> [ACTIVITY]: From the first line to the last, output the material exactly.
[[ AVAILABLE DATA, beginning ]]
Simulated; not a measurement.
{"formula": "Mn2FeAl", "space_group": "Pmm2", "property": "altermagnetism and spin splitting", "method": {"name": "r²SCAN", "program": "dft", "known_error": "Its classing of a given order agreed with a second analysis for all 137 antiferromagnets in our tests, so it is as sure as the calculated order and structure."}, "notes": ["These values belong to the calculated collinear order, which may well not be the real one, and another order would have others.", "The remaining notes are on the crystal's structure and ground state.", "r²SCAN puts the magnetic metals Cr, Fe and Co too low in energy beside many of their compounds, so one that has been made can seem unstable, most of all where that element is among its competing phases.", "r²SCAN can give a metal moments that are too large, or that the real one lacks, and can choose the wrong order.", "r²SCAN's large moments on Mn made several metals' volumes over 5% too large in our tests."], "structure": {"cell": {"a": 2.898, "b": 3.309, "c": 5.533}, "sites": [["Mn", "1a", 0, 0, 0], ["Mn", "1d", 0.5, 0.5, 0.2423], ["Fe", "1a", 0, 0, 0.5], ["Al", "1d", 0.5, 0.5, 0.7217]], "relaxed_in": "r²SCAN", "starting_structure": "a calculated one from the Alexandria database"}, "values": {"is_altermagnet": false, "largest_spin_moment_within_a_sphere_μB": 3.45}, "ground_state": {"method": "r²SCAN", "program": "dft", "energy_above_hull_meV_per_atom": 42, "magnetic_order": "antiferromagnetic"}, "notes_on_the_results": {"notes": ["In the calculated order, spins are opposed in all of the Mn1–Mn2 pairs at 2.58 Å and in none of the Fe–Mn2 pairs at 2.62 Å. An element's sites are numbered as they come in the structure. The real crystal's pattern can be another.", "It isn't an altermagnet, since a translation takes one spin's atoms to the other's, which makes the two spins' bands the same at every k-point. None of the orders that were searched is one."]}}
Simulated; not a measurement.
{"formula": "Li2NiGe3O8", "space_group": "P4_332", "property": "Bader charges", "method": {"name": "r²SCAN+U (U = 2.4 eV on Ni), with Bader's analysis of the density", "program": "our DFT code", "known_error": "In our tests on over 100 crystals, our DFT code's and VASP's mean charges of an element differed by 0.01 e in the median, and by about 0.3 e at most, in perchlorates, where our DFT code's match a calculation with all the electrons."}, "notes": ["A Bader charge is not an oxidation state: in a salt it's usually smaller, and in an alloy it also counts how the atoms share the space.", "Our own script averages the atoms' charges, and gives any maximum of the density on a bond between two like atoms of a non-metal or metalloid to those atoms.", "The remaining notes are on the crystal's structure and ground state.", "In our tests on oxides of divalent Mn or Ni, the gap in r²SCAN with a U was mostly too narrow, by up to 1.8 eV.", "r²SCAN+U can choose the wrong magnetic order, or give one to a crystal that really has none."], "caution": "The crystal's structure or ground state is in some doubt; see the notes after the results.", "structure": {"cell": {"a": 8.189}, "sites": [["Li", "8c", 0.5034, 0.5034, 0.5034], ["Ni", "4a", 0.125, 0.125, 0.125], ["Ge", "12d", 0.125, 0.6222, 0.6278], ["O", "8c", 0.3659, 0.3659, 0.3659], ["O", "24e", 0.1, 0.8731, 0.1063]], "relaxed_in": "r²SCAN+U (U = 2.4 eV on Ni)", "starting_structure": "a measured one from the Crystallography Open Database"}, "values": {"mean_charges_e": {"Li": 0.9, "Ni": 1.3, "Ge": 2.5, "O": -1.33}, "mean_basin_volumes_Å3": {"Li": 3.1, "Ni": 9.0, "Ge": 6.1, "O": 13.0}}, "ground_state": {"method": "r²SCAN+U", "program": "our DFT code", "energy_above_hull_meV_per_atom": 0, "magnetic_order": "ferromagnetic", "kind_of_order_is_decided_in_this_method": false}, "notes_on_the_results": {"notes": ["The remaining notes are on the crystal's structure and ground state.", "The magnetic order is undecided, since the lowest states are too close to rank with confidence.", "The gap depends on the order: in r²SCAN+U and on the same k-points, another state, with opposed spins and no net moment, has a gap that is 0.05 eV wider."]}, "run_times": {"this_property": ["Our DFT code, r²SCAN+U single point with Bader charges (56 atoms, 5×5×5 k-mesh, spin-polarised): 1.8 min on 16 vCPUs (AMD EPYC)."]}}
[[ AVAILABLE DATA, end ]]
> [SOLUTION TO THIS EXERCISE]:
Simulated; not a measurement.
{"formula": "Mn2FeAl", "space_group": "Pmm2", "property": "altermagnetism and spin splitting", "method": {"name": "r²SCAN", "program": "dft", "known_error": "Its classing of a given order agreed with a second analysis for all 137 antiferromagnets in our tests, so it is as sure as the calculated order and structure."}, "notes": ["These values belong to the calculated collinear order, which may well not be the real one, and another order would have others.", "The remaining notes are on the crystal's structure and ground state.", "r²SCAN puts the magnetic metals Cr, Fe and Co too low in energy beside many of their compounds, so one that has been made can seem unstable, most of all where that element is among its competing phases.", "r²SCAN can give a metal moments that are too large, or that the real one lacks, and can choose the wrong order.", "r²SCAN's large moments on Mn made several metals' volumes over 5% too large in our tests."], "structure": {"cell": {"a": 2.898, "b": 3.309, "c": 5.533}, "sites": [["Mn", "1a", 0, 0, 0], ["Mn", "1d", 0.5, 0.5, 0.2423], ["Fe", "1a", 0, 0, 0.5], ["Al", "1d", 0.5, 0.5, 0.7217]], "relaxed_in": "r²SCAN", "starting_structure": "a calculated one from the Alexandria database"}, "values": {"is_altermagnet": false, "largest_spin_moment_within_a_sphere_μB": 3.45}, "ground_state": {"method": "r²SCAN", "program": "dft", "energy_above_hull_meV_per_atom": 42, "magnetic_order": "antiferromagnetic"}, "notes_on_the_results": {"notes": ["In the calculated order, spins are opposed in all of the Mn1–Mn2 pairs at 2.58 Å and in none of the Fe–Mn2 pairs at 2.62 Å. An element's sites are numbered as they come in the structure. The real crystal's pattern can be another.", "It isn't an altermagnet, since a translation takes one spin's atoms to the other's, which makes the two spins' bands the same at every k-point. None of the orders that were searched is one."]}}
Simulated; not a measurement.
{"formula": "Li2NiGe3O8", "space_group": "P4_332", "property": "Bader charges", "method": {"name": "r²SCAN+U (U = 2.4 eV on Ni), with Bader's analysis of the density", "program": "our DFT code", "known_error": "In our tests on over 100 crystals, our DFT code's and VASP's mean charges of an element differed by 0.01 e in the median, and by about 0.3 e at most, in perchlorates, where our DFT code's match a calculation with all the electrons."}, "notes": ["A Bader charge is not an oxidation state: in a salt it's usually smaller, and in an alloy it also counts how the atoms share the space.", "Our own script averages the atoms' charges, and gives any maximum of the density on a bond between two like atoms of a non-metal or metalloid to those atoms.", "The remaining notes are on the crystal's structure and ground state.", "In our tests on oxides of divalent Mn or Ni, the gap in r²SCAN with a U was mostly too narrow, by up to 1.8 eV.", "r²SCAN+U can choose the wrong magnetic order, or give one to a crystal that really has none."], "caution": "The crystal's structure or ground state is in some doubt; see the notes after the results.", "structure": {"cell": {"a": 8.189}, "sites": [["Li", "8c", 0.5034, 0.5034, 0.5034], ["Ni", "4a", 0.125, 0.125, 0.125], ["Ge", "12d", 0.125, 0.6222, 0.6278], ["O", "8c", 0.3659, 0.3659, 0.3659], ["O", "24e", 0.1, 0.8731, 0.1063]], "relaxed_in": "r²SCAN+U (U = 2.4 eV on Ni)", "starting_structure": "a measured one from the Crystallography Open Database"}, "values": {"mean_charges_e": {"Li": 0.9, "Ni": 1.3, "Ge": 2.5, "O": -1.33}, "mean_basin_volumes_Å3": {"Li": 3.1, "Ni": 9.0, "Ge": 6.1, "O": 13.0}}, "ground_state": {"method": "r²SCAN+U", "program": "our DFT code", "energy_above_hull_meV_per_atom": 0, "magnetic_order": "ferromagnetic", "kind_of_order_is_decided_in_this_method": false}, "notes_on_the_results": {"notes": ["The remaining notes are on the crystal's structure and ground state.", "The magnetic order is undecided, since the lowest states are too close to rank with confidence.", "The gap depends on the order: in r²SCAN+U and on the same k-points, another state, with opposed spins and no net moment, has a gap that is 0.05 eV wider."]}, "run_times": {"this_property": ["Our DFT code, r²SCAN+U single point with Bader charges (56 atoms, 5×5×5 k-mesh, spin-polarised): 1.8 min on 16 vCPUs (AMD EPYC)."]}}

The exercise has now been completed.